Man, I read this and felt so much...I have been there, felt that...thank you for showing me that my feelings are not exclusive...
this too shall pass...
 
don't you see?
i'm not perfect
and i'm to blame
but i just wish
that you would accept me
for who i am
and what i do
and not try to control me
and form me into a mini you
Oh Mella, your such a little goddess... imperfect, but awesome all the same. Another facet of the face of the Mother... I accept you for who you are.
 
damn that reminds me so much of childhood, livin with the parents, aching to one day break out of their mold. then i realized, i broke out the second i realized this world is my world, at no one's discretion but my own.

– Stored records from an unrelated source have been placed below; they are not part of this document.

Relaxed structures: Pnma TlAgTe(100) on Fd-3m C(100)

1 cell of TlAgTe(100) on 6 of C(100), with [010] along [011]; the film is strained by +3.2% and −3.6% in the plane and +0.5% along its normal. The learned potential PET-MAD placed the film on the substrate, for up to three pairs of terminations. DFT then relaxed up to 6 Å on each side of the interface, with the rest of the substrate held and the rest of the film rigid, and the same atoms of each slab alone.

The interface (12 Ag, 96 C, 12 H, 12 Te and 12 Tl atoms), relaxed in r2SCAN+rVV10:
144
Lattice="5.0329 0 0 0 7.5494 0 0 0 56" pbc="T T F"
H 2.271 1.26 7.224
H 4.787 1.26 7.224
H 2.271 3.776 7.224
H 4.787 3.776 7.224
H 2.271 6.293 7.224
H 4.787 6.293 7.224
H 1.155 1.255 7.99
H 3.671 1.255 7.99
H 1.155 3.772 7.99
H 3.671 3.772 7.99
H 1.155 6.288 7.99
H 3.671 6.288 7.99
C 0.148 1.259 8.242
C 2.665 1.259 8.242
C 0.148 3.775 8.242
C 2.665 3.775 8.242
C 0.148 6.292 8.242
C 2.665 6.292 8.242
C 2.511 0.001 9.076
C 5.028 0.001 9.076
C 2.511 2.517 9.076
C 5.028 2.517 9.076
C 2.511 5.034 9.076
C 5.028 5.034 9.076
C 1.256 0 9.976
C 3.773 0 9.976
C 1.256 2.517 9.976
C 3.773 2.517 9.976
C 1.256 5.033 9.976
C 3.773 5.033 9.976
C 1.259 1.258 10.859
C 3.775 1.258 10.859
C 1.259 3.775 10.859
C 3.775 3.775 10.859
C 1.259 6.291 10.859
C 3.775 6.291 10.859
C 0 1.258 11.747
C 2.516 1.258 11.747
C 0 3.774 11.747
C 2.516 3.774 11.747
C 0 6.291 11.747
C 2.516 6.291 11.747
C 0 0 12.633
C 2.517 0 12.633
C 0 2.517 12.633
C 2.517 2.517 12.633
C 0 5.033 12.633
C 2.517 5.033 12.633
C 1.258 0 13.522
C 3.775 0 13.522
C 1.258 2.517 13.522
C 3.775 2.517 13.522
C 1.258 5.033 13.522
C 3.775 5.033 13.522
C 1.258 1.258 14.412
C 3.775 1.258 14.412
C 1.258 3.775 14.412
C 3.775 3.775 14.412
C 1.258 6.291 14.412
C 3.775 6.291 14.412
C 0 1.258 15.302
C 2.517 1.258 15.302
C 0 3.775 15.302
C 2.517 3.775 15.302
C 0 6.291 15.302
C 2.517 6.291 15.302
C 0 0 16.191
C 2.517 0 16.191
C 0 2.517 16.191
C 2.517 2.517 16.191
C 0 5.033 16.191
C 2.517 5.033 16.191
C 1.258 0 17.081
C 3.775 0 17.081
C 1.258 2.517 17.081
C 3.775 2.517 17.081
C 1.258 5.033 17.081
C 3.775 5.033 17.081
C 1.27 1.256 17.97
C 3.762 1.257 17.97
C 1.271 3.778 17.972
C 3.763 3.779 17.972
C 1.27 6.289 17.969
C 3.763 6.289 17.969
C 5.031 1.253 18.799
C 0 3.783 18.802
C 5.032 6.285 18.798
C 2.517 1.255 18.929
C 2.517 3.777 18.932
C 2.517 6.291 18.927
C 0.003 2.522 19.622
C 0 7.528 19.64
C 0.002 5.047 19.657
C 2.518 2.516 19.867
C 2.517 5.037 19.873
C 2.515 7.546 19.866
C 1.169 2.516 20.663
C 3.867 2.515 20.665
C 1.169 5.049 20.686
C 3.865 5.046 20.692
C 1.159 7.535 20.665
C 3.869 7.534 20.674
C 0.701 1.256 21.347
C 4.344 1.255 21.342
C 0.723 3.773 21.381
C 4.323 3.768 21.376
C 0.811 6.299 21.499
C 4.233 6.294 21.5
Tl 2.485 6.47 23.143
Ag 0.04 3.479 23.54
Te 2.735 1.916 24.158
Te 0.691 5.498 25.45
Ag 3.466 7.259 25.758
Tl 0.693 1.493 26.72
Tl 3.172 3.951 27.153
Ag 0.63 5.859 28.425
Te 3.147 7.208 28.6
Te 0.63 3.434 29.794
Ag 3.147 2.085 29.966
Tl 0.63 0.164 31.247
Tl 3.151 5.083 31.529
Ag 0.632 3.168 32.814
Te 3.148 1.82 32.981
Te 0.632 5.596 34.18
Ag 3.148 6.945 34.352
Tl 0.632 1.316 35.639
Tl 3.144 3.945 35.91
Ag 0.63 5.859 37.194
Te 3.147 7.208 37.369
Te 0.63 3.434 38.563
Ag 3.147 2.085 38.735
Tl 0.63 0.164 40.016
Tl 3.151 5.083 40.298
Ag 0.632 3.168 41.583
Te 3.148 1.82 41.75
Te 0.632 5.596 42.949
Ag 3.148 6.945 43.121
Tl 0.634 1.342 44.477
Tl 3.147 3.998 44.523
Ag 0.627 5.843 46.023
Te 3.145 7.231 46.116
Ag 3.159 2.278 47.08
Te 0.64 3.469 47.499
Tl 3.157 5.326 48.734

The strained slab of Pnma TlAgTe(100) alone (12 Ag, 12 Te and 12 Tl atoms), relaxed in r2SCAN+rVV10:
36
Lattice="5.0329 0 0 0 7.5494 0 0 0 40.32" pbc="T T F"
Tl 0.493 0.031 7.214
Te 3.007 1.891 8.442
Ag 0.491 3.034 8.902
Te 0.485 5.66 9.808
Ag 3.001 7.06 9.893
Tl 0.486 1.316 11.406
Tl 3.002 3.994 11.45
Ag 0.484 5.925 12.814
Te 3.001 7.274 12.989
Te 0.484 3.5 14.182
Ag 3.001 2.151 14.355
Tl 0.484 0.23 15.636
Tl 3.005 5.149 15.918
Ag 0.486 3.235 17.203
Te 3.002 1.886 17.37
Te 0.486 5.662 18.569
Ag 3.003 7.011 18.741
Tl 0.486 1.382 20.028
Tl 2.998 4.011 20.298
Ag 0.484 5.925 21.583
Te 3.001 7.274 21.758
Te 0.484 3.5 22.951
Ag 3.001 2.151 23.124
Tl 0.484 0.23 24.405
Tl 3.005 5.149 24.687
Ag 0.486 3.235 25.972
Te 3.002 1.886 26.139
Te 0.486 5.662 27.338
Ag 3.003 7.011 27.51
Tl 0.488 1.408 28.866
Tl 3.002 4.064 28.912
Ag 0.481 5.909 30.412
Te 3 7.297 30.505
Ag 3.013 2.344 31.469
Te 0.494 3.535 31.888
Tl 3.012 5.392 33.123

The interface (12 Ag, 96 C, 12 H, 12 Te and 12 Tl atoms), relaxed in r2SCAN+rVV10:
144
Lattice="5.0329 0 0 0 7.5494 0 0 0 56" pbc="T T F"
H 2.271 1.26 7.359
H 4.787 1.26 7.359
H 2.271 3.776 7.359
H 4.787 3.776 7.359
H 2.271 6.293 7.359
H 4.787 6.293 7.359
H 1.155 1.255 8.124
H 3.671 1.255 8.124
H 1.155 3.772 8.124
H 3.671 3.772 8.124
H 1.155 6.288 8.124
H 3.671 6.288 8.124
C 0.148 1.259 8.376
C 2.665 1.259 8.376
C 0.148 3.775 8.376
C 2.665 3.775 8.376
C 0.148 6.292 8.376
C 2.665 6.292 8.376
C 2.511 0.001 9.211
C 5.028 0.001 9.211
C 2.511 2.517 9.211
C 5.028 2.517 9.211
C 2.511 5.034 9.211
C 5.028 5.034 9.211
C 1.256 0 10.11
C 3.773 0 10.11
C 1.256 2.517 10.11
C 3.773 2.517 10.11
C 1.256 5.033 10.11
C 3.773 5.033 10.11
C 1.259 1.258 10.994
C 3.775 1.258 10.994
C 1.259 3.775 10.994
C 3.775 3.775 10.994
C 1.259 6.291 10.994
C 3.775 6.291 10.994
C 0 1.258 11.882
C 2.516 1.258 11.882
C 0 3.774 11.882
C 2.516 3.774 11.882
C 0 6.291 11.882
C 2.516 6.291 11.882
C 0 0 12.767
C 2.517 0 12.767
C 0 2.517 12.767
C 2.517 2.517 12.767
C 0 5.033 12.767
C 2.517 5.033 12.767
C 1.258 0 13.657
C 3.775 0 13.657
C 1.258 2.517 13.657
C 3.775 2.517 13.657
C 1.258 5.033 13.657
C 3.775 5.033 13.657
C 1.258 1.258 14.547
C 3.775 1.258 14.547
C 1.258 3.775 14.547
C 3.775 3.775 14.547
C 1.258 6.291 14.547
C 3.775 6.291 14.547
C 0 1.258 15.437
C 2.517 1.258 15.437
C 0 3.775 15.437
C 2.517 3.775 15.437
C 0 6.291 15.437
C 2.517 6.291 15.437
C 0 0 16.326
C 2.517 0 16.326
C 0 2.517 16.326
C 2.517 2.517 16.326
C 0 5.033 16.326
C 2.517 5.033 16.326
C 1.258 0 17.216
C 3.775 0 17.216
C 1.258 2.517 17.216
C 3.775 2.517 17.216
C 1.258 5.033 17.216
C 3.775 5.033 17.216
C 1.247 1.256 18.104
C 3.788 1.256 18.104
C 1.244 3.773 18.106
C 3.786 3.773 18.105
C 1.247 6.295 18.106
C 3.785 6.295 18.107
C 2.517 1.253 18.933
C 2.515 3.771 18.934
C 2.515 6.301 18.939
C 0.001 1.257 19.062
C 5.031 3.773 19.065
C 0 6.294 19.064
C 2.518 0.014 19.794
C 2.516 2.495 19.774
C 2.513 5.04 19.758
C 0 0.002 20.009
C 5.031 2.513 19.999
C 5.029 5.034 20.003
C 1.348 0.015 20.825
C 3.686 0.017 20.827
C 1.353 2.504 20.802
C 3.678 2.503 20.802
C 1.344 5.035 20.799
C 3.681 5.031 20.801
C 1.819 3.775 21.476
C 3.208 3.77 21.478
C 1.799 6.288 21.517
C 3.232 6.289 21.516
C 1.714 1.265 21.629
C 3.315 1.266 21.631
Tl 5.031 1.492 23.268
Ag 2.518 5.997 23.686
Te 0.004 4.507 24.308
Te 2.531 0.571 25.634
Ag 0.018 2.18 25.977
Tl 2.529 4.055 26.776
Tl 0.013 6.529 27.358
Ag 2.528 0.893 28.612
Te 0.012 2.242 28.787
Te 2.528 6.017 29.981
Ag 0.012 4.668 30.153
Tl 2.528 2.747 31.434
Tl 0.015 0.117 31.716
Ag 2.53 5.752 33.001
Te 0.012 4.403 33.168
Te 2.53 0.63 34.367
Ag 0.013 1.979 34.539
Tl 2.53 3.899 35.826
Tl 0.009 6.528 36.096
Ag 2.528 0.893 37.381
Te 0.012 2.242 37.556
Te 2.528 6.017 38.75
Ag 0.012 4.668 38.922
Tl 2.528 2.747 40.203
Tl 0.015 0.117 40.485
Ag 2.53 5.752 41.77
Te 0.012 4.403 41.937
Te 2.53 0.63 43.136
Ag 0.013 1.979 43.308
Tl 2.533 3.957 44.655
Tl 0.013 6.567 44.759
Ag 2.527 0.701 46.081
Te 0.012 2.188 46.343
Ag 0.013 4.885 47.229
Te 2.531 5.986 47.698
Tl 2.535 2.673 48.619

The strained slab of Pnma TlAgTe(100) alone (12 Ag, 12 Te and 12 Tl atoms), relaxed in r2SCAN+rVV10:
36
Lattice="5.0329 0 0 0 7.5494 0 0 0 38.4" pbc="T T F"
Tl 0.013 0.306 6.641
Te 0.012 4.614 7.428
Ag 2.529 5.74 7.916
Te 2.528 0.867 8.84
Ag 0.012 2.372 9.078
Tl 2.529 4.015 10.371
Tl 0.012 6.61 10.499
Ag 2.525 1.027 11.849
Te 0.009 2.376 12.023
Te 2.525 6.152 13.217
Ag 0.009 4.802 13.39
Tl 2.525 2.882 14.671
Tl 0.013 0.251 14.953
Ag 2.527 5.886 16.237
Te 0.01 4.537 16.405
Te 2.527 0.764 17.604
Ag 0.011 2.114 17.776
Tl 2.527 4.034 19.063
Tl 0.006 6.663 19.333
Ag 2.525 1.027 20.618
Te 0.009 2.376 20.792
Te 2.525 6.152 21.986
Ag 0.009 4.802 22.159
Tl 2.525 2.882 23.44
Tl 0.013 0.251 23.722
Ag 2.527 5.886 25.006
Te 0.01 4.537 25.174
Te 2.527 0.764 26.373
Ag 0.011 2.114 26.545
Tl 2.531 4.092 27.892
Tl 0.011 6.701 27.996
Ag 2.524 0.835 29.317
Te 0.009 2.323 29.579
Ag 0.011 5.019 30.466
Te 2.529 6.12 30.934
Tl 2.533 2.807 31.855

Just dont end your life before you begin your life. Peace.
 
{{Mella}}
That poem literally gave me flashbacks to various points in my life as I read it... you really do have a gift for writing. Just want you to know I've been where you are now, in fact I suppose I still am... just learning how to handle it better. Believe me... stay strong and this too shall pass. Remain true to yourself and everything will fall into place eventually. :)
Peace ~Katie
 
Don't worry beauty, it will all pass in time.
I understand what your going through...nothing but turbulent times when your young.
Stay safe and true to yourself dear,
ReD
 
*hug*
Mel, that was wonderful. It was beautifully written as well as having powerful emotion packed into it.
Your sense of feeling is admirable. I hope you feel completely better soon.